Korean War (2)

A face of the war

A face of the war

General MacArthur flew to Korea for an inspection tour and witnessed fires eating through Seoul and the city about to be captured. His report was cabled to Washington, but would not be received until 29 June.

Four war correspondents, Keyes Beech of the “Chicago Daily News;” Frank Gibney of the “Time”;” Burton Crane from “The New York Times” and Marguerite Higgins, also of the “NY Herald-Tribune,” hitched a none-way ride on a transport plane going to Kimpo airfield. The pilot informed them that his orders from Tokyo said to swoop low enough to look for American evacuees, if no one was spotted, they would have to leave since the field was actually in enemy hands. As it turned out, thirty people stood there on the runway frantically waving at the C-47.

Maggie Higgins w/ MacArthur, June 1950

Maggie Higgins w/ MacArthur, June 1950

Once they were on the ground, the reporters located a car and drove to the KMAG Headquarters. General Chae told them, “We fightin’ hard now. Things gettin’ better.” But, as they saw nothing but chaos around them, none of the reporters were convinced. Maggie Higgins grabbed her typewriter and jumped into a jeep with Colonel Wright to head south. Boatmen had to be coaxed by gun point to ferry the correspondents and soldiers across the Han River where they picked up a dirt trail going over the hills to reach Suwon. At this site, Higgins met Brig. General John Church, head of the “survey group,” now known as the Advance Command Group. He knew little about Korea, but had been a division commander in Europe during WWII. (Korea would be a learning experience for soldiers and officers alike.)

It was the 27th in the U.S. when the United Nations Security Council met again at Lake Success on Long Island. Russia was still boycotting, but made a point to complain that Mao’s regime had not been allowed to replace Chiang’s delegate. Once again, the members were urged to assist South Korea in repelling the “armed attack.” The vote was 7-1 in favor; Yugoslavia voted no, while Egypt and India abstained.

The Pentagon authorized the 507th Anti-Aircraft Artillery Battalion to protect the airfield and secure the docks at Pusan for men and supplies to land. President Rhee of South Korea fled Seoul and afterward, announced in a radio broadcast that the United States was to blame for his country’s plight. Meanwhile, the Navy started a blockade and the Air Force knocked out enemy communications.

General Church had been given command of an army in total disarray. He stated to Harold Noble, from the embassy, “I would rather have 100 New York City policemen than the whole Korean army.” (This is no reflection on the future ROKs who would receive combat training and proper equipment.) With so much of the war being fought up close and personal, all the troops needed to become combat experienced immediately.
::::
◆ Work instruction ◆
Answer these questions from the Korean War text.
1. Where did the United Nations Security Council meet on the 27th?
2. Which unit did the Pentagon authorize to protect the airfield and secure the docks at Pusan?
3. How many people stood on the runway waving at the C-47?

◆ Information provided ◆
::::
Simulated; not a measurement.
{"material": "amorphous SiO₂/largely crystalline HfO₂ with an oxide layer of 75% Ge and 25% Al", "family": "dipole layers between amorphous silica and largely crystalline hafnia", "design": {"dopant": "Ge", "codopant": "Al", "share": 25}, "added_cations_1e14_per_cm2": {"Al": 1.81, "Ge": 5.44}, "method": "Learned potentials made this structure. NEP89 quenched the two films, and PET-MAD relaxed them, and then, with every mass set to 25 u, melted the middle of the stack at 5000 K, held it at 3200 K for 4.5 ps, cooled it to 1400 K in 9 ps and then to 100 K, and relaxed it. r²SCAN at 500 eV (PAW, Γ point, dipole correction) then relaxed it for up to 12 steps, towards 0.12 eV/Å. Atoms tagged 0 stayed where the potentials put them, and those tagged 2 moved as one body. The undoped stacks' and crystalline oxides' values were calculated beforehand in the DFT code, with the same PAW files. A threshold shift is the vacuum step of a blank, which is the same stack with a layer of HfO₂, less this stack's.", "check_against_measurements": "This method missed its check: for six elements, differences between mean shifts were 0.32 V off, where 0.25 was allowed and predicting no change gives 0.44. That supports a large change's direction, and not its size. The other quantities are unchecked. Measured with Al alone, in other stacks: +40 mV for each 10¹⁴/cm² (Suarez-Segovia et al., IEEE Electron Device Letters), and +0.12 V for 0.56 nm of its oxide (Zheng et al., IEEE Transactions on Electron Devices, 2022). No measured shift was compared for Ge.", "limits": "There is no silicon channel, gate metal or fixed charge, and the layer was put at the interface by hand. The potentials have no explicit long-range electrostatics. PET-MAD's energies favour large dipoles more than r²SCAN's do, so it probably exaggerates differences between layers. The slab's free faces can set its gap. The melt's height is fixed by an assumed volume for each oxide, which the added thickness mostly repeats.", "note": "This is one small glass. Its step scatters from glass to glass by 0.6 to 1.2 V, depending on the layer, so only the mean of many is a prediction. A state's shares are as the DFT code divides it among the atoms, and another division would give other shares.", "zero_of_the_shifts": "The blank only adds HfO₂ to HfO₂, which should shift nothing, yet its vacuum step lies 0.26 ± 0.05 V from that of the stack with no layer, for an unknown cause. So the zero of these shifts is unsure by about that much, and those from the blank were mostly more negative than the measured ones.", "threshold_shift_of_all_cells_V": {"mean": 0.017, "standard_error": 0.077, "cells": 126, "mean_from_the_stack_with_no_layer": 0.277}, "r2SCAN": {"vacuum_step_hafnia_less_silica_eV": -2.149, "slab_gap_eV": 3.734, "highest_filled_state_shares": {"Si": 0.0, "O": 0.95, "Hf": 0.04, "Ge": 0.01, "Al": 0.01}, "lowest_empty_state_shares": {"Si": 0.0, "O": 0.4, "Hf": 0.6, "Ge": 0.0, "Al": 0.0}, "threshold_shift_V": 0.057, "largest_force_left_eV_per_angstrom": 0.119, "dopants": {"Al": {"effective_coordination_number": 3.97, "oxygen_bond_angstrom": 1.783, "share_of_its_oxygens_on_Si": 0.29, "share_of_its_oxygens_on_Hf": 0.57}, "Ge": {"effective_coordination_number": 3.93, "oxygen_bond_angstrom": 1.741, "share_of_its_oxygens_on_Si": 0.35, "share_of_its_oxygens_on_Hf": 0.45}}, "Si_O_Si_bridges": 43, "oxygens_on_one_Si": 10, "O_O_bonds": 0}, "structure_from_the_learned_potentials": {"cell_angstrom": [10.5, 10.5, 29.0], "elements": "Si O Si Si Si O O O O Si O O Si O O O O O Si O O Si O O Si Si O Si O Si O O O O Si O O Si O Si O O O Si Si O Si Si Si O Si O O O Si O O O O O O O O Si O O O O O Si O O O Hf Hf Hf Hf Hf Hf O Hf O Hf O O O O O Hf Hf O O O O Hf O O O Hf O O O O O Hf O O O O Hf Hf Hf Hf O O O O O O O O Hf O Hf O O O Hf O O O O Hf O O O O Hf O Hf O O Hf O Ge Ge Al O O Al O Ge O O O O O Ge O O Ge O Ge O O O O", "tags": "11110110001110111110001100100110001001000111100100111100011001000011011112122121111121212221122221111212121121221211221111211221112211222222122211111111111111111111111", "positions_angstrom": [[8.733, 10.205, 14.255], [6.529, 10.257, 12.07], [7.646, 9.134, 11.961], [2.272, 7.276, 9.553], [8.864, 7.868, 6.418], [10.348, 2.119, 12.003], [1.397, 6.286, 10.569], [5.533, 2.681, 6.756], [7.373, 4.471, 6.116], [2.384, 2.802, 8.971], [3.149, 9.339, 12.826], [9.254, 3.925, 10.34], [5.173, 5.906, 11.747], [10.433, 10.126, 8.646], [4.525, 10.016, 10.543], [9.102, 1.396, 9.861], [9.856, 7.668, 10.233], [3.367, 1.786, 9.767], [8.403, 7.53, 9.513], [9.747, 3.645, 5.467], [7.304, 3.575, 8.56], [9.928, 2.061, 5.847], [7.386, 7.954, 13.017], [1.415, 9.204, 14.961], [4.35, 5.27, 8.876], [6.373, 3.944, 7.266], [2.563, 8.538, 10.479], [0.784, 9.171, 7.634], [3.167, 4.187, 8.756], [0.183, 6.992, 11.487], [9.549, 6.152, 12.35], [6.188, 0.344, 5.737], [8.029, 0.079, 7.582], [1.421, 7.861, 8.32], [10.096, 2.551, 10.469], [2.064, 2.247, 7.508], [4.922, 0.519, 8.089], [6.39, 1.351, 11.94], [10.311, 8.581, 6.497], [8.949, 4.845, 6.248], [3.718, 6.763, 8.955], [8.962, 9.866, 12.664], [7.229, 0.069, 14.678], [8.472, 4.584, 9.108], [4.69, 0.86, 9.677], [1.906, 10.106, 6.951], [2.13, 1.106, 6.374], [9.197, 2.282, 13.116], [5.07, 1.144, 6.589], [5.334, 5.141, 7.607], [3.828, 8.858, 11.421], [4.224, 5.176, 12.854], [5.94, 1.646, 10.398], [7.89, 5.995, 9.644], [7.746, 10.481, 5.976], [3.649, 1.097, 5.791], [9.071, 6.394, 5.743], [5.044, 5.118, 10.328], [5.205, 1.795, 12.917], [9.815, 1.931, 7.476], [0.899, 1.515, 5.376], [3.237, 2.751, 17.429], [9.45, 4.824, 7.805], [9.256, 0.728, 8.415], [8.181, 7.773, 7.903], [7.981, 8.925, 5.537], [0.866, 7.962, 12.597], [7.758, 2.093, 12.426], [8.751, 1.072, 5.259], [2.014, 8.479, 13.666], [7.583, 8.615, 10.409], [1.008, 2.84, 9.782], [0.207, 5.438, 18.514], [7.075, 9.203, 23.311], [7.3, 5.473, 19.361], [8.825, 6.619, 22.213], [5.323, 1.368, 22.21], [3.441, 5.582, 19.586], [5.323, 6.617, 22.214], [6.698, 5.547, 12.157], [7.249, 2.135, 19.129], [4.761, 7.504, 11.618], [7.082, 4.7, 16.235], [9.249, 9.143, 19.545], [1.822, 10.498, 23.681], [5.504, 5.827, 17.002], [0.078, 5.211, 21.733], [1.893, 6.688, 20.156], [0.074, 9.206, 23.312], [1.823, 6.618, 22.217], [0.07, 10.46, 21.728], [3.061, 4.978, 15.661], [9.038, 3.875, 16.418], [3.572, 10.455, 21.726], [0.074, 3.954, 23.314], [7.075, 2.481, 21.922], [1.821, 2.804, 23.738], [5.334, 5.814, 20.081], [0.054, 7.553, 19.378], [5.341, 1.99, 20.016], [8.873, 6.604, 20.168], [8.825, 8.055, 23.739], [6.674, 0.075, 18.647], [5.323, 10.496, 23.683], [7.152, 9.185, 19.916], [0.075, 7.736, 21.922], [0.037, 2.392, 18.454], [6.75, 7.576, 18.778], [8.822, 10.497, 23.687], [3.447, 2.017, 19.235], [8.825, 1.368, 22.212], [3.574, 9.204, 23.311], [0.065, 0.294, 19.364], [1.824, 8.058, 23.741], [6.636, 3.825, 18.242], [2.37, 3.907, 19.638], [7.076, 10.454, 21.727], [3.573, 7.73, 21.925], [5.27, 8.895, 20.468], [8.204, 5.931, 17.575], [0.908, 3.137, 15.623], [6.495, 10.5, 16.513], [0.073, 2.488, 21.919], [9.772, 2.067, 16.614], [9.48, 1.246, 14.411], [7.075, 7.73, 21.923], [8.821, 5.246, 23.684], [3.456, 9.127, 19.786], [1.739, 1.322, 20.137], [8.821, 1.196, 20.116], [5.324, 2.804, 23.736], [3.57, 5.203, 21.731], [0.105, 3.928, 19.743], [0.134, 0.101, 17.293], [7.071, 5.204, 21.728], [3.573, 2.481, 21.923], [5.322, 5.245, 23.686], [3.572, 3.952, 23.314], [8.825, 2.805, 23.74], [1.821, 1.37, 22.208], [3.303, 2.527, 14.505], [5.324, 8.055, 23.737], [7.074, 3.952, 23.312], [1.824, 5.247, 23.693], [2.674, 3.293, 15.911], [0.223, 4.48, 14.514], [0.236, 9.11, 16.252], [7.934, 1.537, 17.201], [2.863, 7.206, 14.2], [9.857, 5.952, 16.995], [8.598, 3.835, 19.831], [2.949, 5.515, 13.975], [1.496, 4.738, 13.335], [7.768, 5.864, 14.768], [9.251, 9.204, 15.361], [5.604, 8.747, 16.548], [3.823, 7.465, 18.5], [5.405, 7.426, 17.606], [10.498, 7.703, 17.368], [9.339, 3.76, 13.741], [5.015, 2.17, 14.59], [1.35, 9.154, 19.584], [7.938, 6.301, 13.119], [0.102, 5.908, 15.429], [3.678, 0.135, 18.654], [6.074, 3.426, 15.125], [5.017, 1.036, 15.924]]}, "structure_after_r2SCAN": {"cell_angstrom": [10.5, 10.5, 29.0], "elements": "Si O Si Si Si O O O O Si O O Si O O O O O Si O O Si O O Si Si O Si O Si O O O O Si O O Si O Si O O O Si Si O Si Si Si O Si O O O Si O O O O O O O O Si O O O O O Si O O O Hf Hf Hf Hf Hf Hf O Hf O Hf O O O O O Hf Hf O O O O Hf O O O Hf O O O O O Hf O O O O Hf Hf Hf Hf O O O O O O O O Hf O Hf O O O Hf O O O O Hf O O O O Hf O Hf O O Hf O Ge Ge Al O O Al O Ge O O O O O Ge O O Ge O Ge O O O O", "tags": "11110110001110111110001100100110001001000111100100111100011001000011011112122121111121212221122221111212121121221211221111211221112211222222122211111111111111111111111", "positions_angstrom": [[8.751, 10.25, 14.163], [6.577, 10.312, 11.992], [7.678, 9.18, 11.897], [2.287, 7.291, 9.542], [8.864, 7.868, 6.418], [10.378, 2.137, 11.975], [1.422, 6.309, 10.565], [5.533, 2.681, 6.756], [7.373, 4.471, 6.116], [2.384, 2.802, 8.971], [3.18, 9.387, 12.782], [9.255, 3.929, 10.336], [5.208, 5.939, 11.718], [10.433, 10.126, 8.646], [4.561, 10.031, 10.522], [9.098, 1.397, 9.86], [9.87, 7.68, 10.212], [3.359, 1.783, 9.77], [8.414, 7.529, 9.498], [9.747, 3.645, 5.467], [7.304, 3.575, 8.56], [9.928, 2.061, 5.847], [7.422, 8.018, 12.975], [1.431, 9.28, 14.893], [4.35, 5.27, 8.876], [6.373, 3.944, 7.266], [2.585, 8.569, 10.445], [0.784, 9.171, 7.634], [3.167, 4.187, 8.756], [0.211, 7.026, 11.463], [9.586, 6.186, 12.33], [6.188, 0.344, 5.737], [8.029, 0.079, 7.582], [1.421, 7.861, 8.32], [10.098, 2.558, 10.443], [2.064, 2.247, 7.508], [4.922, 0.519, 8.089], [6.42, 1.4, 11.856], [10.311, 8.581, 6.497], [8.949, 4.845, 6.248], [3.718, 6.763, 8.955], [9.002, 9.914, 12.579], [7.247, 0.14, 14.559], [8.47, 4.585, 9.103], [4.691, 0.877, 9.66], [1.906, 10.106, 6.951], [2.13, 1.106, 6.374], [9.209, 2.329, 13.055], [5.07, 1.144, 6.589], [5.334, 5.141, 7.607], [3.85, 8.881, 11.387], [4.283, 5.219, 12.849], [5.956, 1.684, 10.323], [7.899, 5.999, 9.641], [7.746, 10.481, 5.976], [3.649, 1.097, 5.791], [9.071, 6.394, 5.743], [5.06, 5.125, 10.319], [5.215, 1.826, 12.814], [9.815, 1.931, 7.476], [0.899, 1.515, 5.376], [3.265, 2.791, 17.298], [9.45, 4.824, 7.805], [9.256, 0.728, 8.415], [8.181, 7.773, 7.903], [7.981, 8.925, 5.537], [0.891, 8.009, 12.561], [7.775, 2.152, 12.361], [8.751, 1.072, 5.259], [2.042, 8.538, 13.616], [7.597, 8.629, 10.368], [1.004, 2.861, 9.764], [0.24, 5.477, 18.384], [7.113, 9.267, 23.157], [7.33, 5.539, 19.226], [8.863, 6.683, 22.058], [5.361, 1.431, 22.055], [3.472, 5.639, 19.42], [5.361, 6.68, 22.059], [6.737, 5.601, 12.116], [7.283, 2.197, 18.99], [4.778, 7.528, 11.583], [7.109, 4.735, 16.127], [9.286, 9.198, 19.412], [1.86, 10.562, 23.526], [5.537, 5.878, 16.867], [0.116, 5.274, 21.579], [1.942, 6.752, 20.0], [0.112, 9.27, 23.158], [1.861, 6.681, 22.062], [0.109, 10.524, 21.574], [3.068, 5.023, 15.589], [9.088, 3.959, 16.357], [3.61, 10.519, 21.571], [0.112, 4.017, 23.16], [7.113, 2.544, 21.768], [1.86, 2.868, 23.583], [5.359, 5.894, 19.93], [0.088, 7.604, 19.232], [5.375, 2.033, 19.878], [8.903, 6.67, 20.024], [8.863, 8.118, 23.585], [6.711, 0.132, 18.504], [5.361, 10.56, 23.528], [7.18, 9.243, 19.764], [0.113, 7.8, 21.767], [0.08, 2.436, 18.32], [6.771, 7.652, 18.629], [8.86, 10.56, 23.532], [3.479, 2.057, 19.094], [8.863, 1.432, 22.057], [3.612, 9.267, 23.156], [0.096, 0.343, 19.227], [1.862, 8.121, 23.586], [6.653, 3.883, 18.123], [2.413, 3.962, 19.49], [7.114, 10.517, 21.572], [3.611, 7.793, 21.77], [5.301, 8.965, 20.344], [8.218, 5.999, 17.465], [0.923, 3.179, 15.482], [6.507, 10.569, 16.381], [0.111, 2.552, 21.765], [9.799, 2.131, 16.491], [9.492, 1.291, 14.343], [7.113, 7.794, 21.768], [8.859, 5.31, 23.529], [3.493, 9.176, 19.624], [1.777, 1.377, 19.99], [8.86, 1.263, 19.969], [5.362, 2.868, 23.582], [3.608, 5.267, 21.576], [0.14, 3.965, 19.604], [0.129, 0.148, 17.171], [7.109, 5.268, 21.574], [3.611, 2.544, 21.768], [5.36, 5.309, 23.532], [3.61, 4.016, 23.159], [8.863, 2.868, 23.585], [1.859, 1.433, 22.054], [3.327, 2.595, 14.375], [5.362, 8.119, 23.582], [7.112, 4.016, 23.157], [1.862, 5.311, 23.538], [2.686, 3.332, 15.788], [0.254, 4.548, 14.379], [0.228, 9.154, 16.147], [7.95, 1.614, 17.058], [2.89, 7.27, 14.165], [9.867, 5.948, 16.87], [8.635, 3.892, 19.689], [2.976, 5.587, 13.912], [1.541, 4.811, 13.226], [7.816, 5.924, 14.707], [9.237, 9.24, 15.273], [5.64, 8.808, 16.391], [3.859, 7.533, 18.34], [5.438, 7.486, 17.447], [10.514, 7.737, 17.239], [9.348, 3.809, 13.667], [5.037, 2.233, 14.472], [1.385, 9.205, 19.446], [7.97, 6.366, 13.065], [0.143, 5.957, 15.319], [3.707, 0.186, 18.498], [6.124, 3.47, 14.986], [5.027, 1.11, 15.815]]}, "run_times": ["melt and quench of 2 cells with the learned potential PET-MAD, 64 runs (167 atoms): 1,915 to 5,042 s each on 4 vCPUs (AMD EPYC, Intel Xeon).", "r²SCAN relaxation, 128 runs (167 atoms): 102 to 1,306 s each on 16 vCPUs (AMD EPYC, Intel Xeon).", "HSE06 single point, 4 runs (167 atoms): 376 to 426 s each on 16 vCPUs (AMD EPYC)."]}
::::
◆ Completed task ◆
1. At Lake Success on Long Island.
2. The 507th Anti-Aircraft Artillery Battalion.
3. Thirty.